To optimize the BOULS approach parameters by a DOE (see section DOE1: Initial optimization), a data set obtained from 123 honey samples (246 spectra) from Argentina (18), Brazil (19), Canada (18), China (8), Ukraine (40) and the USA (20), was analyzed. The measurements were performed over a period of six weeks and the performance was evaluated by the OOB error of the obtained random forests.

Data set 2

To test the robustness of the developed approach over time, training and test data measured with a time offset of seven months were analyzed. For training, data set 1 was used. However, since they were not included in the test data, the data from the Chinese samples were omitted. The test set consisted of 27 spectra from 5, 5, 4, 6 and 7 samples from Argentina, Brazil, Canada, Ukraine and the USA, respectively.

Data set 3

The third data set was used for the initial implementation of the developed approach in routine analysis. For training, data of 565 samples from Argentina (93), Brazil (65), Canada (9), India (69), Ukraine (250) and the USA (79) were used. The test set consisted of 126 spectra from 8, 11, 65, 1, 13 and 28 samples from Argentina, Brazil, India, Canada, Ukraine, and the USA, respectively.

Data set 4

The fourth data set was used to analyze, whether the prediction accuracy improves by extending the model in long-term application. The extended training data set contained data from 835 samples from Argentina (170), Brazil (133), Canada (16), India (126), Ukraine (264), and the USA (126). The resulting model was used to classify the same test data as in the previous section to compare the performance of the two models directly.

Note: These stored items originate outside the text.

| compound | symmetry | case | theory | remark | result |
|---|---|---|---|---|---|
| α-quartz SiO2 | - | pair made of boron incorporated on the silicon sublattice and magnesium incorporated on the silicon sublattice, charge 0, C1 symmetry, local vibrational mode: the 3rd highest of 4, in a phonon gap | PBEsol at r2SCAN's lattice | its lab check passed, but had no case like this; may lie within the host's longitudinal optical band | wave number within the harmonic approximation 891 cm-1 |
| thiophene adsorbed on bare RuAl(110) | - | coverage 1.00 per nm², intact | rev-vdW-DF2 | at best metastable, as a reacted form is lower in r2SCAN+rVV10 | shortest bond length between an S atom of the adsorbate and an Ru atom of the surface 2.36 angstrom |
| CH3F adsorbed on the amorphous HfO2 surface carrying 6.7 OH per square nanometre | - | molecular adsorbate, areal density 0.84 nm⁻² | r2SCAN+rVV10 | one small patch, and a learned potential made the glass | shortest bond length between an F atom of the adsorbate and an Hf atom of the surface 2.42 angstrom; largest Δr(C–F) upon adsorption 0.031 angstrom; largest Δr(C–H) upon adsorption -0.003 angstrom |
| fcc Ir(111) with one adsorbed Si atom per cell | - | 102 Å² surface cell | PBEsol+SOC + Boltzmann transport | the same calculation in r2SCAN missed its lab check | complement of the specularity parameter, 1 - p (0 for specular scattering) 0.664; (ρ_film − ρ0)·t/2 for a thick film with two identical surfaces 4.14 μΩ cm nm; effective diffuse-scattering area per defect 17.4 Å²; Δ(ρd) at 1 defect/nm², relative to the clean surface 1.08 μΩ cm nm |
| Si | Fd-3m, no. 227 | Si-site In impurity at the 90-degree Shockley partial dislocation, Burgers vector 1/6⟨112⟩, line along ⟨110⟩, glide plane (111), core structure: glide set, with the double-period reconstruction, one defect per 15.4 Å of line | dielectric-dependent r2SCAN hybrid on r2SCAN geometries | the same calculation in r2SCAN missed its lab check | defect–dislocation interaction energy at defect charge q = -1, with attraction counted as positive 0.76 eV |
| amorphous oxide of Ga and Zn in the atomic ratio 1:2 | - | O atom (bonded to 1 Ga and 2 Zn; 2.93 Å from the defect) at interstitial H (charge -1; as H on metal; nearest metals Zn at 1.6 Å, Zn at 1.8 Å, Zn at 2.8 Å, Zn at 3.2 Å and Ga at 3.3 Å) | HSE06 on r2SCAN geometries | such values missed their lab check; a learned potential made the glass; usually not the lowest form at this charge; includes a lasting rearrangement of the glass | C_Q(¹⁷O) 4.81 MHz |
| amorphous InGaZnO4 with a low mass density of 5.24 g cm⁻³ | - | O atom (bonded to 4 In; 3.95 Å from the defect) at an O vacancy (charge 0; the missing O was bonded to 2 In and 2 Zn; nearest metals In at 1.7 Å, Zn at 1.9 Å, In at 2.1 Å, Zn at 2.1 Å and Ga at 3.4 Å) | DFT (r2SCAN) | not checked against measurements; a learned potential made the glass; with the core hole its sign may differ | O 1s BE shift (initial state only) vs. mean O BE of the defect-free film -0.36 eV; initial-state O 1s core-level binding energy shift relative to the same atom in the defect-free structure -0.06 eV |
| Rh2Si | Pnma, no. 62 | vacancies created by randomly removing Rh atoms, Rh-site fraction 9%, overall site fraction 6.2/100 | DFT-PBEsol | the perfect host distorts too | Fermi-level DOS per atom 0.64 states/(eV atom) |
| Ti5Si3 | P63/mcm, no. 193 | cobalt incorporated on the titanium sublattice, energetically preferred site among the inequivalent ones | RPBE on r2SCAN geometries | not checked against measurements | defect formation energy of dissolved Co, chemical potentials fixed by bulk Co and bulk Ti 0.81 eV |
| elementary step Rh(CH2CHCH)* → Rh* + CH2CHCH* on the Al/Rh-terminated RhAl(110) slab | - | - | optB88-vdW//rev-vdW-DF2 | the same calculation in rev-vdW-DF2 missed its lab check | activation barrier relative to the adsorbed reactant 0.87 eV |
| bare W(110) | - | inhibitor layer of imidazole (bound by imidazole → C3H3N2* + ½ H2), 1.48 nm² cell | optB88-vdW//r2SCAN+rVV10 | r2SCAN+rVV10 missed its lab check on layers' densities and losses | full-layer coverage, until sites run out or further molecules gain over 2.0 eV less than the first 6.1 molecules per nm² |
| splitting of the Si–Si bond of the SiGe model cluster SiH2(OH)-Si(SiH3)2GeH3 on reaction with the F⁻ anion under aqueous conditions | - | associative pathway, 3 additional explicit waters, etchant concentration 1 mol/L | r2SCAN-D4/SMD//B3LYP-D4 | this method missed its lab check | ΔG(separated reactants → reactant complex) at 25 °C 13.5 kJ mol⁻¹; G(TS1) − G(separated reactants) for Si–F formation at 25 °C 33.5 kJ mol⁻¹; free-energy difference at 25 °C (first intermediate, an adduct, minus separated reactants) 31.6 kJ mol⁻¹; relative Gibbs energy ΔG of INT2 (bond cleaved, incoming group bound to the central atom, 25 °C, separated reactants as zero) 14.0 kJ mol⁻¹; G(TS3, H transfer) − G(isolated reactants) at 25 °C 12.9 kJ mol⁻¹; ΔGPC relative to isolated reactants (T = 25 °C) -47.3 kJ mol⁻¹ |
| wurtzite AlN | P63mc | interstitial B | hybrid DFT (HSE06) | - | d_min(B–N), q = +3 1.49 angstrom; d_min(B–N), q = +2 1.59 angstrom; d_min(B–N), q = +1 1.29 angstrom; d_min(B–N), q = 0 1.35 angstrom; d_min(B–N), q = -1 1.41 angstrom; d_min(B–N), q = -2 1.46 angstrom |
| one Br atom filling a single Zr vacancy 4.3 Å beneath the Si-terminated (021) facet of ZrSi2 | - | axes c < a < b, Br relaxes off the site | BEEF-vdW on rescaled rev-vdW-DF2 geometries | the same calculation in rev-vdW-DF2 missed its lab check on pure metals; metastable, as a structure with a displaced host atom lies lower | E_sub (Br from HBr(g) − ½H2(g), Zr to Zr(s)) 6.40 eV |
| EtSH adsorbed on bare β-Mo2N(001) | - | molecular adsorbate, areal density 0.69 nm⁻² | r2SCAN+rVV10 | the surface is metastable, as it has a lower form; at best metastable, as a reacted form is lower in r2SCAN+rVV10 | Bader charge on the adsorbate (net, positive for electron loss) -0.05 e; adsorption-induced work function change -0.55 eV |
| the gas-phase dissociative electron attachment e⁻ + SiH2ClI → SiH2I + Cl⁻ | - | - | CCSD(T)//ωB97X-D3(BJ) | not checked against measurements | reaction threshold energy from thermochemistry at 0 K 1.04 eV |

Design of experiment (DOE) for the optimization of the BOULS parameters

In order to optimize the parameters of the BOULS approach, two full factorial DOEs described in the following two subsections were conducted. In each case, the expand.grid function of the R base package44 (version 4.2.2) was used to generate a data frame with all possible combinations of the factor levels. After the execution of the workflow, Analysis of Variance (ANOVA) (aov function of the base stats package) in combination with Tukey’s honest significant difference (TukeyHSD function in base R package) was applied to compare the different factors and calculate p-values.

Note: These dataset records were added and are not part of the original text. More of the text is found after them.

DFT results

When GaAl2InSb3As (Pm) is calculated with DFT-PBEsol, the ΔH_f is -0.11 eV/atom.
We ran DFT-PBEsol on L10 MnPt (+3% biaxial strain in the (100) plane, other dimensions held) and found that its net magnetic moment μ is 0.00 μ_B/atom.
When C34H24S2 (C2/c) is calculated with rVV10, the B_0 is 15 GPa.
We ran HISS on AgK5O2Te (P4/mmm) and found that its Debye temperature from elastic constants is 212.1 K.
We ran DFT-PBEsol on Ir6CrSc (P4/mmm) (remark: without LO-TO splitting) and found that its top zone-centre optical mode is 293 cm^-1.
We ran MEAM (force field) on CoCr (R-3m) and found that its V/N is 11.3 A^3/atom.
When rock-salt HgSe (at 3 GPa) is calculated with HSE12s, the density of states within about 0.2 eV of the Fermi energy is 0.373 states/eV per atom and the avg. Fermi velocity v_F is 6.803 10⁵ m/s.
We ran DFT-PBEsol on Hf6C2B (P-31m) (P-31m order with 67% unlike pairs) and found that its V/N is 16.5 A^3/atom.
When HgSnPb3Se5 (R3m) is calculated with evGW0@r2SCAN, the calculated minimum direct band gap is 0.503 eV.
When SnGe4C (Cm) (-1.5% uniaxial strain along [001]) is calculated with DFT (LDA), the density of states within about 0.2 eV of the Fermi energy is 0.099 states/eV per atom.
When Ir6Hf3TiY2 (Immm) is calculated with r2SCAN+SOC, the density of states within about 0.4 eV of the Fermi energy is 0.603 states/eV per atom.
When PtPdCaGe2 (I-4m2) is calculated with hybrid DFT (HSE06), the ΔH_f is -0.82 eV/atom.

DOE1: Initial optimization

Table 1 shows the applied factors together with their respective levels of the first DOE. Bucket sizes for the RT and m/z dimension, as well as the different normalization approaches introduced in the previous section were evaluated.

Table 1.

Factors and levels of DOE 1 for the initial optimization of applied parameters of the BOULS approach.

Factor Level Description
Bucket size RT [s] 5 Size of the LCMS spectrum buckets in RT dimension
20
80
Bucket size m/z [Da] 2 Size of the LCMS spectrum buckets in mass dimension
5
10
20
Normalization BPC Divide by maximum intensity
BPC_RT Divide by maximum intensity per RT bucket
TIC Divide by sum of intensities
TIC_RT Divide by sum of intensities per RT bucket
ISTD_add Divide by signal-intensity of the internal standard added to the third mobile phase

DOE2: Validation and optimization for long-term application

In order to establish the BOULS approach for long-time application, a second DOE was applied with the factors and levels shown in Table 2. In addition to the already applied factors in DOE 1, which were validated for long-term application, also the addition of fragment (MS2) data and the combination of HILIC and RP data was evaluated. For the former, the fragment RP data was processed with the BOULS step with either small buckets (5 Da and 5 s) or large buckets (20 Da and 80 s) and combined with the full RP data or not. Since the individual isolation windows vary in size (see section LC-HRMS analysis), the exact size of the buckets was adjusted to achieve divisibility. For the latter, the HILIC data was either included with or without the fragment data that was processed as just described or not.

Table 2.

Factors and levels of the second DOE for validation and optimization for long-term application of the BOULS approach.

Factor Level Description
Bucket size RT [s] 5 Size of the LCMS spectrum buckets in RT dimension for RP full scan data
20
80
Bucket size m/z [Da] 2 Size of the LCMS spectrum buckets in mass dimension for RP full scan data
5
Fragments Yes_small RP full scan plus RP fragment spectra with a bucket size of 5 s and 5 Da
Yes_large RP full scan plus RP fragment spectra with a bucket size of 80 s and 20 Da
No Use only RP full scan
Data Fusion Yes_full Add HILIC full scan data (bucket sizes according to RP full scan data)
Yes_full_frag_small Add HILIC full scan plus HILIC fragment spectra with a segment size of 5 s and 5 Da
Yes_full_frag_large Add HILIC full scan plus HILIC fragment spectra with a bucket size of 80 s and 20 Da
No No HILIC data included
Normalization BPC Divide by maximum intensity
BPC_RT Divide by maximum intensity of the respective RT bucket
TIC Divide by sum of intensities in the spectrum
TIC_RT Divide by sum of intensities in the respective RT bucket

Results and discussion

This work presents BOULS, a data processing workflow that allows the application of untargeted LC-HRMS for routine analysis. In the following sections, this approach will be applied for the analysis of data from different devices and the BOULS parameters will be analyzed and optimized (first subsection). Subsequently, the long-term applicability with optimized parameters will be demonstrated (second subsection), and an approach for the implementation in routine analysis is shown (third subsection).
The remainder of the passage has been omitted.